Into the Dugout: Jim Ronton pulled back the curtain on the MLB and changed the perception of sports forever.

AuthorTrutor, Clayton
PositionBOOKS

THE BEST BOOK ever written about baseball is Ball Four, Jim Bouton's irreverent look at the 1969 baseball season. Over the course of the year, Bouton bounced from the New York Yankees, his club of seven seasons, to the minor leagues to the short-lived Seattle Pilots to the Houston Astros, trying to hang on as a big-league pitcher several years past his prime. Edited by sportswriter Leonard Shecter and published in 1970, Ball Four is a work of genuine iconoclasm, the first widely read account of life in the Major Leagues that was not written in hushed tones.

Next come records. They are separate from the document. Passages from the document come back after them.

Relaxed structures from a DFT study of these cases:
- an O vacancy with added 2 F near the interface of amorphous HfO2 on amorphous In2O3
- an O vacancy near the interface of amorphous HfO2 on amorphous In2O3

They can include metastable forms and reference structures, such as a clean host or a free molecule. Learned potentials proposed many of the starting structures, and made any amorphous part.

A periodic cell (F2Hf40In52O157), relaxed in r2SCAN:
251
Lattice="11 0 0 0 11 0 0 0 26.2338" pbc="T T T"
Hf 7.725 8.134 0.205
Hf 5.55 5.506 0.291
O 9.53 7.168 0.279
O 5.839 9.487 0.252
O 10.956 4.562 0.358
In 1.781 5.67 0.548
O 3.859 6.466 0.51
O 1.041 0.837 0.567
In 9.826 0.228 0.664
O 7.714 0.877 0.752
O 2.688 3.678 0.985
O 2.772 9.681 1.121
In 5.699 0.364 1.385
In 0.717 2.909 1.398
In 4.309 8.309 1.379
O 3.75 1.284 1.59
O 6.455 7.203 1.594
O 8.656 9.375 1.636
O 9.866 1.996 1.92
In 10.723 8.33 1.874
In 7.89 2.882 2.025
O 1.487 7.213 2.047
O 5.542 4.634 2.073
In 2.092 0.159 2.459
O 6.069 2.037 2.632
In 4.172 3.087 2.683
O 0.913 4.705 2.844
O 0.193 10.156 3.042
O 8.143 4.715 3.143
O 5.579 10.188 3.208
O 1.3 1.952 3.283
In 7.475 9.27 3.298
In 6.279 6.055 3.444
O 4.281 7.472 3.374
In 10.098 5.377 3.581
In 2.348 6.448 3.738
O 9.95 7.472 3.676
In 10.238 1.501 3.976
O 8.198 2.023 4.082
O 3.46 4.542 4.135
O 7.072 7.667 4.445
O 2.653 10.579 4.505
In 6.288 0.977 4.591
O 4.312 2.033 4.636
In 1.547 3.612 4.612
In 4.214 9.059 4.832
O 10.361 3.496 4.863
O 7.869 10.476 4.931
In 0.758 9.604 5.029
O 2.228 8.062 5.206
In 8.071 3.758 5.29
O 6.262 5.104 5.39
O 1.212 5.633 5.43
In 8.854 7.599 5.568
O 10.693 0.487 5.708
O 9.122 5.572 5.653
In 4.704 3.734 5.841
O 5.062 10.705 6.13
In 3.186 0.889 6.153
O 6.635 2.471 6.206
O 1.801 2.502 6.329
O 10.29 8.904 6.42
O 4.562 7.946 6.642
In 8.973 10.597 6.671
In 10.688 4.849 6.812
In 2.552 6.704 6.897
In 5.938 6.38 7.213
O 7.542 7.91 7.162
O 4.095 5.227 7.25
O 4.167 2.397 7.496
In 0.353 1.651 7.586

Ta 6.424 10.602 2.617
Ta 9.121 10.777 2.63
Ta 1.449 1.067 2.677
Ta 19.371 1.094 2.661
Ta 4.454 1.229 2.664
Ta 16.371 1.258 2.674
Ta 7.45 1.376 2.654
Ta 13.385 1.398 2.68
Ta 10.42 1.453 2.664
Ta 25.359 5.426 2.667
Ta 28.238 5.42 2.67
Ta 22.477 5.488 2.669
Ta 31.122 5.47 2.668
Ta 1.277 5.566 2.659
Ta 19.581 5.592 2.681
Ta 16.645 5.724 2.694
Ta 13.601 5.907 2.734
Ta 19.905 10.285 2.695
Ta 17.199 10.456 2.713
Ta 14.51 10.66 2.716
Ta 11.815 10.803 2.696
Ta 6.336 15.366 2.664
Ta 14.595 15.405 2.675
Ta 9.084 15.467 2.664
Ta 11.843 15.481 2.672
Ta 6.216 20.083 2.682
Ta 9.04 20.15 2.671
Ta 14.699 20.112 2.657
Ta 11.871 20.161 2.666
Ta 6.058 24.664 2.655
Ta 8.988 24.746 2.66
Ta 14.828 24.707 2.678
Ta 11.906 24.763 2.67
Ta 8.321 8.349 3.827
Ta 5.696 8.124 3.917
Ta 27.276 3.122 4.009
Ta 21.424 3.248 3.995
Ta 24.357 3.154 4
Ta 30.196 3.165 4.017
Ta 0.395 3.265 4.02
Ta 3.371 3.411 4.008
Ta 18.457 3.39 4.005
Ta 6.389 3.582 3.99
Ta 15.448 3.561 4.022
Ta 9.412 3.696 3.997
Ta 12.428 3.689 4.02
Ta 27.281 7.724 4.008
Ta 0.189 7.84 3.988
Ta 21.633 7.833 4.026
Ta 24.45 7.754 4.015
Ta 30.111 7.757 4.001
Ta 2.975 7.963 3.957
Ta 10.906 8.393 4.021
Ta 5.456 12.93 3.983
Ta 16.379 12.921 4.033
Ta 8.17 13.087 3.979
Ta 10.92 13.139 4.009
Ta 13.668 13.081 4.038
Ta 8.136 17.797 4.011
Ta 10.925 17.831 4.008
Ta 13.711 17.797 4.004
Ta 8.049 22.442 4.005
Ta 13.809 22.446 4.009
Ta 10.931 22.473 4.006
Ta 5.021 26.875 3.994
Ta 16.845 26.896 4.022
Ta 7.993 26.998 3.992
Ta 10.939 27.048 4.005
Ta 13.882 27.01 4.021
Ta 18.849 7.953 4.055
Ta 16.126 8.109 4.093
Ta 13.497 8.335 4.184
Ta 20.37 1.039 5.337
Ta 17.372 1.202 5.349
Ta 5.456 1.284 5.339
Ta 8.444 1.413 5.335
Ta 26.318 5.417 5.347
Ta 29.198 5.43 5.35
Ta 23.439 5.462 5.347
Ta 32.085 5.498 5.346
Ta 2.246 5.605 5.333
Ta 5.189 5.74 5.317
Ta 8.249 5.922 5.276
Ta 1.921 10.292 5.318
Ta 4.627 10.466 5.299
Ta 7.32 10.672 5.3
Ta 10.018 10.806 5.327
Ta 7.25 15.409 5.342
Ta 10.004 15.482 5.346
Ta 12.814 20.15 5.343
Ta 15.638 20.085 5.333
Ta 9.983 20.16 5.349
Ta 7.038 24.697 5.336
Ta 9.961 24.76 5.342
Ta 2.45 1.121 5.352
Ta 11.407 1.449 5.353
Ta 14.378 1.357 5.36
Ta 20.549 5.554 5.356
Ta 17.63 5.677 5.368
Ta 14.644 5.837 5.394
Ta 11.507 5.959 5.377
Ta 18.097 10.394 5.388
Ta 15.404 10.589 5.397
Ta 12.712 10.77 5.39
Ta 15.508 15.362 5.352
Ta 12.762 15.465 5.354
Ta 7.156 20.11 5.358
Ta 15.805 24.675 5.359
Ta 12.879 24.753 5.352
Ta 9.189 8.391 6.52
Ta 3.892 8.011 6.624
Ta 6.586 8.191 6.572
Ta 25.331 3.135 6.682
Ta 28.249 3.129 6.692
Ta 22.405 3.211 6.675
Ta 31.172 3.193 6.699

Ge 1.154 -6.081 12.021
Ge 6.082 -6.081 12.021
O -3.201 -10.109 12.164
O 1.726 -10.109 12.164
O -0.737 -3.028 12.164
O -1.168 -8.378 12.951
O 3.76 -8.378 12.951
O 1.296 -1.297 12.951
O -3.632 -6.617 13.662
O 1.296 -6.617 13.662
O 6.223 -6.617 13.662
O 1.726 -11.968 14.449
O -0.737 -4.887 14.449
O 4.19 -4.887 14.449
Ge -1.364 -8.863 14.624
Ge 3.564 -8.863 14.624
Ge 1.1 -1.782 14.624
O -0.559 -10.393 14.914
O -3.022 -3.312 14.914
O 1.905 -3.312 14.914
Ge -4.664 -6.212 15.009
Ge 0.264 -6.212 15.009
Ge 5.191 -6.212 15.009
O -3.022 -9.112 15.105
O 1.905 -9.112 15.105
O -0.559 -2.031 15.105
Ge 1.1 -10.642 15.395
Ge -1.364 -3.561 15.395
Ge 3.564 -3.561 15.395
O -5.665 -7.537 15.57
O -0.737 -7.537 15.57
O 4.19 -7.537 15.57
O -1.168 -12.887 16.357
O -3.632 -5.806 16.357
O 1.296 -5.806 16.357
O 1.296 -11.127 17.068
O -1.168 -4.046 17.068
O 3.76 -4.046 17.068
O -0.737 -9.396 17.855
O 4.19 -9.396 17.855
O 1.726 -2.315 17.855
Ge -3.827 -6.292 18.029
Ge 1.1 -6.292 18.029
Ge 6.027 -6.292 18.029
O -3.022 -7.822 18.319
O 1.905 -7.822 18.319
O -0.559 -0.74 18.319
Ge 0.264 -10.721 18.415
Ge -2.2 -3.64 18.415
Ge 2.727 -3.64 18.415
O -5.486 -6.54 18.511
O -0.559 -6.54 18.511
O 4.369 -6.54 18.511
Ge -6.291 -8.07 18.8
Ge -1.364 -8.07 18.8
Ge 3.564 -8.07 18.8
O -0.737 -12.047 18.975
O -3.201 -4.966 18.975
O 1.726 -4.966 18.975
O -3.632 -10.316 19.762
O 1.296 -10.316 19.762
O -1.168 -3.235 19.762
O -1.168 -8.555 20.473
O 3.76 -8.555 20.473
O 1.296 -1.474 20.473
O -3.186 -6.791 21.239
O 6.751 -6.802 21.191
Ge 1.124 -10.888 21.391
Ge 3.577 -3.709 21.437
O 1.669 -6.842 21.466
Ge -1.343 -3.686 21.453
O 4.401 -5.246 21.627
O -5.416 -5.26 21.748
Ge -2.209 -8.124 21.796
O -0.526 -5.194 21.809
Ge 0.313 -1.051 21.85
O -0.512 -11.053 21.918
Ge 2.807 -8.08 21.85
O -3.01 -3.952 21.916
O 1.936 -3.973 21.936
Ge -1.349 -12.603 22.132
Ge -3.754 -5.503 22.274
O -3.174 -9.463 22.36
Ge 1.098 -5.439 22.397
O -0.75 -2.339 22.368
O 1.751 -9.525 22.488
O -1.119 -7.688 23.076
O 3.981 -7.743 23.061
O -5.991 -7.807 23.159
O 6.266 -6.057 23.755
O -3.5 -6.03 23.902
O 1.358 -5.802 24.075
Ge 1.38 -9.801 24.395
O 1.945 -11.378 24.64
O -3.004 -11.25 24.59
Ge -1.285 -8.182 24.744
O -0.289 -9.665 24.814
Ge 3.871 -8.061 24.78
O -0.735 -4.182 24.826
Ge -6.151 -8.226 24.871
O 2.15 -8.4 25.076
O 4.529 -9.605 25.179
Ge 5.509 -5.389 25.194
O 2.046 -2.667 25.231
O -2.873 -8.503 25.323
O -0.428 -1.398 25.274
Ge -4.407 -5.609 25.376
Ge 0.303 -5.432 25.471
Ge -3.678 -10.034 25.68
O -0.605 -6.945 25.725
O 4.385 -6.723 25.735
O -5.535 -6.884 25.76
Ge -1.238 -2.843 25.835
O -0.752 -12.195 26.399
O -3.482 -5.213 26.728
O 0.877 -5.183 27.053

By the time Bouton's book was released, Major League Baseball had spent decades as the grand dame of American professional sports. Perhaps no aspect of American life was written about as reverentially as the "national pastime," a term that the sport's thoroughly sentimental partisans had been using to describe it since the Buchanan administration. The elevation of baseball stars to the simultaneous status of celebrity and role model became particularly pronounced during the 1920s, when sportswriters like Grantland Rice and future baseball commissioner Ford Frick turned Babe Ruth into a cultural icon of virtually unprecedented stature. The baseball heroes of subsequent generations were cast in a similar guise, presented in all forms of media as figures of towering cultural significance and characteristic of all that was good in American life.

Bouton's book was radically different--a sports book for an era when institutions of all kinds were coming under skeptical scrutiny. Instead of a familiar, cloying I'm-getting-paid-to-play-a-kid's-game narrative, Bouton discussed his contract disputes and his desire to get paid his market value. Writing in diary form, he spoke out of school on professional athletes' everyday lives, dishing on their petty jealousies, lecherousness, boozing, and use of amphetamines to make it through the 162-game grind. Despite the late 1960s' reputation for cultural radicalism, Bouton showed that the spirit of the times had yet to reach Major League Baseball. He criticized the groupthink he found in baseball locker rooms, deriding his teammates' lack of interest in cultural and political matters--and their acquiescence to team-owner paternalism by refusing to push for better pay or for more control over the conditions of their employment.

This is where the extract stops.